I woke to another new year and another year in the books. Another year of the same old same old. As a fellow blogger put it, it was another year having the same adventure over and over instead of a year of having a new adventure.
And so, as most people do, I started to think about what I wanted 2011 to bring. Not resolutions per se, since I’m not a big resolutions kinda gal, but more about what I hoped to accomplish this year. That’s the thing about January 1sts for me – they’re filled with such hope for the year ahead and/or sadness that the past year didn’t really go as I hoped.
As readers of this blog, you know the story: Chuck and I decided that afternoon to move. Late January we flew back to Kona and Maui to see if we really wanted to move to either. We decided sometime in February to move to Kona, sold the house, sold 1/2 our stuff, stored the rest and moved to Kona in June 2011.
And so this January 1st, I woke to a whole new life in a whole new place and a whole new appreciation and love of life.
I can’t even begin to describe the fulfillment I felt starting this year. That we had done what we dreamed of doing. And not only that, but we loved our new life. It was one of the best decisions I/we ever made. And the reality was even better than I ever imagined.

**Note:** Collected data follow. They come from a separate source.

Computed values

ordered Hf0.5Ti0.5N (R-3m)
functional: SCAN+rVV10
density of states within about 0.4 eV of the Fermi level: 0.374 states/eV per atom

9R-barium ruthenium trioxide, +1.6% [0001] uniaxial strain, lateral dimensions fixed
functional: r2SCAN
density of states within about 0.4 eV of the Fermi level: 0.588 states/eV per atom
energy relative to the unstrained cell: 2.814 meV/atom
uniaxial stress, positive in tension: 4.019 GPa

ordered YCoSi0.5Ge0.5 (Imma)
functional: HSE12s
density of states within about 0.4 eV of the Fermi level: 0.308 states/eV per atom
shear modulus (Hill average): 70.42 GPa
Young's modulus (Hill average): 170.1 GPa
highest zone-centre vibration of the computed cell: 361.9 cm⁻¹
Poisson's ratio (Hill average): 0.208
longitudinal speed of sound in a polycrystal: 5.557 km/s

La2Pd4Pt3AuAg2 (Pm)
functional: r2SCAN
density of states within about 0.4 eV of the Fermi level: 0.588 states/eV per atom
highest zone-centre vibration of the computed cell: 250.2 cm⁻¹
energy of mixing from LaPd2Pt2Ag and LaPd2Au2Ag in the Imm2 structure: 2.405 meV/atom

ZrNbTiN3 (P-3m1)
functional: r2SCAN+rVV10
density of states within about 0.4 eV of the Fermi level: 0.294 states/eV per atom

Ni4Mn3Cu (Fmm2)
functional: AM05
density of states within about 0.4 eV of the Fermi level: 1.128 states/eV per atom
spin polarisation near the Fermi level: -12.39 %
largest spin moment on one atom: 3.314 μB

PtPd2Al (Fmmm)
functional: HISS
density of states within about 0.4 eV of the Fermi level: 0.329 states/eV per atom

Zr3Co4Ge4 (Immm), -1.6% isotropic strain within the (001) plane
functional: PBEsol
density of states within about 0.4 eV of the Fermi level: 0.706 states/eV per atom
energy relative to the unstrained cell: 8.481 meV/atom
mean in-plane stress, positive in tension: -6.104 GPa

HfTaIn4 (P4/mmm)
functional: HSE06
density of states within about 0.4 eV of the Fermi level: 0.372 states/eV per atom
highest zone-centre vibration of the computed cell: 170.9 cm⁻¹
energy of mixing from HfIn2 and TaIn2 in the P4/mmm structure: -4.104 meV/atom

Ag2In (Cmcm)
functional: HSE06
density of states within about 0.4 eV of the Fermi level: 0.256 states/eV per atom

Ba3Mg3Pd3Zn2Cd (Cm)
functional: r2SCAN
density of states within about 0.4 eV of the Fermi level: 0.531 states/eV per atom
highest zone-centre vibration of the computed cell: 284.9 cm⁻¹
energy of mixing from BaMgPdZn and BaMgPdCd in the R3m structure: 1.965 meV/atom

YZnIn2 (C2/m)
functional: optB88-vdW
density of states within about 0.4 eV of the Fermi level: 0.382 states/eV per atom

Y10BC (C2/m)
functional: HSE12s
density of states within about 0.4 eV of the Fermi level: 1.163 states/eV per atom

MgRh6Si4 (P-6m2)
functional: BLYP
density of states within about 0.4 eV of the Fermi level: 0.427 states/eV per atom

YLuZnIn (I-4m2)
functional: LDA (VWN)
density of states within about 0.4 eV of the Fermi level: 0.670 states/eV per atom

Zr2VC3 (P4/mmm), on the lattice of Ta2VC3
functional: r2SCAN+SOC
density of states within about 0.4 eV of the Fermi level: 0.324 states/eV per atom

Ti3ZnAl2 (P4/mmm)
functional: r2SCAN
density of states within about 0.4 eV of the Fermi level: 0.848 states/eV per atom

LaAgPt2Zn2 (Cccm), at the lattice parameters of LaAgPt2Al2
functional: r2SCAN
density of states within about 0.4 eV of the Fermi level: 0.468 states/eV per atom

ScRu2Si2 (I4/mmm)
functional: r2SCAN
density of states within about 0.4 eV of the Fermi level: 0.462 states/eV per atom
highest zone-centre vibration of the computed cell: 462.9 cm⁻¹

Nb3Ru (C2/m)
functional: BEEF-vdW
density of states within about 0.4 eV of the Fermi level: 0.681 states/eV per atom

HfSnS2Se2 (P-1)
functional: rev-vdW-DF2
density of states within about 0.4 eV of the Fermi level: 0.190 states/eV per atom

K2TiH5 (P4/mmm)
functional: mBEEF
density of states within about 0.4 eV of the Fermi level: 0.345 states/eV per atom
largest spin moment on one atom: 0.779 μB

Sc3SiTeSe (Imm2)
functional: HSE06
density of states within about 0.4 eV of the Fermi level: 0.303 states/eV per atom
highest zone-centre vibration of the computed cell: 360.9 cm⁻¹

TiRh2Al3 (P4/mmm)
functional: mBEEF
density of states within about 0.4 eV of the Fermi level: 0.432 states/eV per atom

Pd9AlIn2 (Immm)
functional: r2SCAN
density of states within about 0.4 eV of the Fermi level: 0.455 states/eV per atom

ordered W0.5Mo0.5Si1.75Ge0.25 (I4mm)
functional: r2SCAN
density of states within about 0.4 eV of the Fermi level: 0.107 states/eV per atom
highest zone-centre vibration of the computed cell: 439.4 cm⁻¹
energy of mixing from WMoGe4 and WMoSi4 in the P4/mmm structure: 9.150 meV/atom

Ru3RhSn8 (P422)
functional: PBEsol
density of states within about 0.4 eV of the Fermi level: 0.571 states/eV per atom

PdNb2S4Te2 (C2/m)
functional: HSE06+D3(BJ)
density of states within about 0.4 eV of the Fermi level: 0.160 states/eV per atom

Ba2CoPdN (P4/mmm)
functional: SG4
density of states within about 0.4 eV of the Fermi level: 0.500 states/eV per atom

Zr8Pt2AgAu (I4/mmm), -0.8% isotropic strain within the (100) plane
functional: HSE06
density of states within about 0.4 eV of the Fermi level: 0.459 states/eV per atom
energy relative to the unstrained cell: 1.547 meV/atom
mean in-plane stress, positive in tension: -1.528 GPa

Sn5GeSi3C3 (Cm), +1% biaxial strain in the (010) plane
functional: LDA
density of states within about 0.4 eV of the Fermi level: 0.103 states/eV per atom
energy relative to the unstrained cell: 2.584 meV/atom
mean in-plane stress, positive in tension: 2.059 GPa

Ba2LaLuPd4P4 (C2/m)
functional: r2SCAN
density of states within about 0.4 eV of the Fermi level: 0.271 states/eV per atom
highest zone-centre vibration of the computed cell: 322.2 cm⁻¹
energy of mixing from BaLaPd2P2 and BaLuPd2P2 in the P-3m1 structure: 14.90 meV/atom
HISS run on F on O's site in amorphous InGaZnO4 of low density (5.53 g/cm³), at an O site originally bonded to Ga at 1.90 Å, In at 2.25 Å, In at 2.25 Å, In at 2.32 Å, Fermi level at the conduction band minimum, against ½F2 and ½O2 (remark: a learned potential made the glass; not checked against measurements; one site in one model; includes a lasting rearrangement of the glass; a lower form of another sort isn't counted) finished: formation energy (charge -1) = 0.40 eV
optB88-vdW//rev-vdW-DF2 run on H* on Ru(0001) with 10.1 pre-adsorbed O* per nm², 1.59 nm² of surface per periodic cell (remark: the same calculation in rev-vdW-DF2 missed its lab check on clean surfaces) finished: formation energy (against H2(g)) = -0.24 eV
r²SCAN+rVV10//rev-vdW-DF2 run on CHOH adsorbed on CH2CHCH2-precovered Mo(110) with 2.7 CH2CHCH2 per nm², 1.12 nm² of surface per periodic cell (remark: the same calculation in rev-vdW-DF2 missed its lab check on clean surfaces; an adsorbed state may be short-lived) finished: formation energy (against CH4(g), H2O(g) and H2(g)) = 1.18 eV, change in adsorption energy from the clean surface (positive if weaker) = 0.15 eV
optB88-vdW//rev-vdW-DF2 run on CH3N(C)CH2CNCH2/Co(0001) (remark: the same calculation in rev-vdW-DF2 missed its lab check) finished: formation energy (against CH4(g), NH3(g) and H2(g)) = 5.89 eV
rev-vdW-DF2 run on HCO(ads) on IrAl(110) with Al/Ir termination (remark: this method missed its lab check) finished: formation energy (against CH4(g), H2O(g) and H2(g)) = 1.05 eV
r²SCAN+rVV10//rev-vdW-DF2 run on CH3C(C)CH2 on Si-terminated Mo5Si3(110) (remark: the same calculation in rev-vdW-DF2 missed its lab check) finished: formation energy (against CH4(g) and H2(g)) = 3.82 eV
optB88-vdW//rev-vdW-DF2 run on SiH2OH on Si-terminated Mo3Si(110) (remark: the same calculation in rev-vdW-DF2 missed its lab check) finished: formation energy (against H2O(g), SiH4(g) and H2(g)) = -1.78 eV
rev-vdW-DF2 run on TiNI3 adsorbed on N/Ti-terminated TiN(100) (remark: this method missed its lab check) finished: formation energy (against Ti(s), HI(g), NH3(g) and H2(g)) = -6.58 eV
r2SCAN run on one added water molecule (whole or as two hydroxyls) in amorphous In-Ga oxide (In:Ga = 1:2), at a site beside a void where it rests at charge 0 as two hydroxyls, with O bonded to Ga at 1.97 Å, In at 2.20 Å, In at 2.64 Å, and O bonded to Ga at 1.90 Å, Ga at 1.97 Å, Fermi level at the conduction band minimum, against water vapour (remark: a learned potential made the glass; not checked against measurements, and a related check on crystals missed; without dispersion; one site in one model) finished: formation energy (charge 0) = -1.12 eV
HISS run on interstitial O near the a-Al2O3/a-InGaZnO4 interface, depth of 1.5 Å in amorphous InGaZnO4 from interface 1, 1 O neighbor(s) in charge state +2, 1 Al and 1 Ga neighbor(s) in charge state -2, EF = E_VBM of a-InGaZnO4, referenced to molecular O2 (remark: one site in one model; not checked against measurements) finished: formation energy (charge +2) = -2.02 eV, formation energy (charge 0) = 1.67 eV
optB88-vdW//rev-vdW-DF2 run on Ir(cyclo[C(CHCH3)CHCHCHCH]) adsorbed on Si-terminated IrSi(011) (axes b < a < c) (remark: the same calculation in rev-vdW-DF2 missed its lab check) finished: formation energy (against Ir(s), CH4(g) and H2(g)) = 5.74 eV
RPBE//rev-vdW-DF2 run on atomic Ni adsorbed on Al/Ni-terminated NiAl(110) precovered with 6.4 CH per nm², 0.94 nm² cell (remark: the same calculation in rev-vdW-DF2 missed its lab check on clean surfaces; the layer rearranges into a lower form than its reference) finished: formation energy (against Ni(s)) = 0.24 eV, change in adsorption energy from the clean surface (positive if weaker) = -0.63 eV
optB88-vdW//rev-vdW-DF2 run on chain-C6 adsorbed on Ni-terminated δ-Ni2Si(100) (axes b < a < c), chain-C6: a chain of bare carbon atoms (remark: the same calculation in rev-vdW-DF2 missed its lab check) finished: formation energy (against CH4(g) and H2(g)) = 11.27 eV
rev-vdW-DF2 run on CCHCHCHCO/Rh(111) (remark: this method missed its lab check) finished: formation energy (against CH4(g), H2O(g) and H2(g)) = 5.01 eV
r²SCAN+rVV10//rev-vdW-DF2 run on cyclo[CH(SiCl)CHCHCHCH] on Si-terminated tetragonal MoSi2(112) (remark: the same calculation in rev-vdW-DF2 missed its lab check; the surface itself rearranges) finished: formation energy (against HCl(g), SiH4(g), CH4(g) and H2(g)) = 4.17 eV
HSE06 (relaxed in HSE06) run on F_O in amorphous In-Ga-Zn-O (In:Ga:Zn = 1:1:4), EF = EC, μ = ½E(F2) and ½E(O2), site with original d(O–Ga) = 1.86 Å, d(O–Zn) = 2.06 Å, d(O–In) = 2.09 Å (remark: a learned potential made the glass; not checked against measurements; one site in one model; may include the glass's own relaxation; includes a lasting rearrangement of the glass) finished: formation energy (charge -1) = 0.91 eV
optB88-vdW//rev-vdW-DF2 run on SiH2I on Si-terminated CoSi2(111) (remark: the same calculation in rev-vdW-DF2 missed its lab check) finished: formation energy (against SiH4(g), HI(g) and H2(g)) = -1.77 eV
r²SCAN+rVV10//rev-vdW-DF2 run on CHCH(CH)O/Ir(211) (remark: the same calculation in rev-vdW-DF2 missed its lab check) finished: formation energy (against CH4(g), H2O(g) and H2(g)) = 2.88 eV
DD-PBE0 run on a-In-Ga-O (In:Ga = 1:1) containing an F_i defect, fluoride site in the -1 state, F bound to 2 Ga (1.99, 2.07 Å), EF at the CB edge, ref. ½F2 (remark: a learned potential made the glass; not checked against measurements; one site in one model) finished: formation energy (charge -1) = -3.59 eV
DD-PBE0 run on F-for-O substitution in amorphous In-Zn oxide with 2 In to every 1 Zn, replacing O that was bonded to In at 2.13, 2.17, 2.18 and 2.24 Å, Fermi energy at the conduction band edge, with respect to ½F2 and ½O2 (remark: a learned potential made the glass; not checked against measurements; one site in one model) finished: formation energy (charge +1) = -1.32 eV
HSE06 run on O vacancy occupied by a single H atom in amorphous In-Ga-Zn-O (In:Ga:Zn = 1:1:2), 1 Ga and 2 Zn in the site's coordination shell, average of 3 such sites, electron chemical potential at the CBM, atomic references ½O2 and ½H2 (remark: a learned potential made the glass; not checked against measurements) finished: formation energy (charge +1) = 3.07 eV
HISS run on interstitial oxygen in amorphous indium gallium zinc oxide (In:Ga:Zn = 2:1:2), at a site where it rests at charge 0 as a peroxide ion, with O bonded to Zn at 1.99 Å, Zn at 1.99 Å, and O bonded to Zn at 1.96 Å, In at 2.24 Å, Fermi level at the conduction band minimum, against ½O2 (remark: a learned potential made the glass; not checked against measurements, and a related check on crystals missed; a single hole may be bound too weakly; one site in one model; a lower form of another sort isn't counted) finished: formation energy (charge -1) = 0.13 eV
r2SCAN run on interstitial H near the interface of amorphous ZrO2 on amorphous SiO2, 4.6 Å into the amorphous ZrO2 from interface 1, bonded to 1 O at charge +1, bonded to 3 Zr at charge -1, Fermi level at the VBM of amorphous ZrO2, against H2 molecules (remark: one site in one model; not checked against measurements) finished: formation energy (charge +1) = -2.92 eV
r²SCAN+rVV10//rev-vdW-DF2 run on AlHF on Al-terminated Al3Ta(110) (remark: the same calculation in rev-vdW-DF2 missed its lab check) finished: formation energy (against Al(s) and HF(g)) = -1.98 eV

Doing what we did seems easy now even though at the time it seemed like a big undertaking and very scary. It makes me wonder why we didn’t do it sooner or why more people don’t go live their dreams.
One thing that this past year has taught me is I am truly in the driver’s seat for this next year and frankly for the rest of my life. Instead of things happening to me and around me, I can make what I wanted to happen. I have control over more than I realized and I can set the course of my life much easier than I thought.
It sounds strange now, but I realize how passive I was in my life letting things happen to me instead of the other way around.
So this January 1st was a bit different. Instead of wondering what the year would hold and hoping to do this or that, I dreamed up what I wanted to make happen. I was able to think “where do I want to be sitting this time next year?”. Not just literally where, but who did I want to be and what did I want to do this year.
I have a few focuses for the year ahead which maybe I’ll share at a later date. And I have a motto for the year too: “Have fun and grow” which for me means learning, doing and experiencing what the world has to offer. And to get the ball rolling, Chuck & I have already started sailing lessons.
What is your dream for the next year? If you could choose what your life looked liked January 1, 2013, what would it look like and who would you be?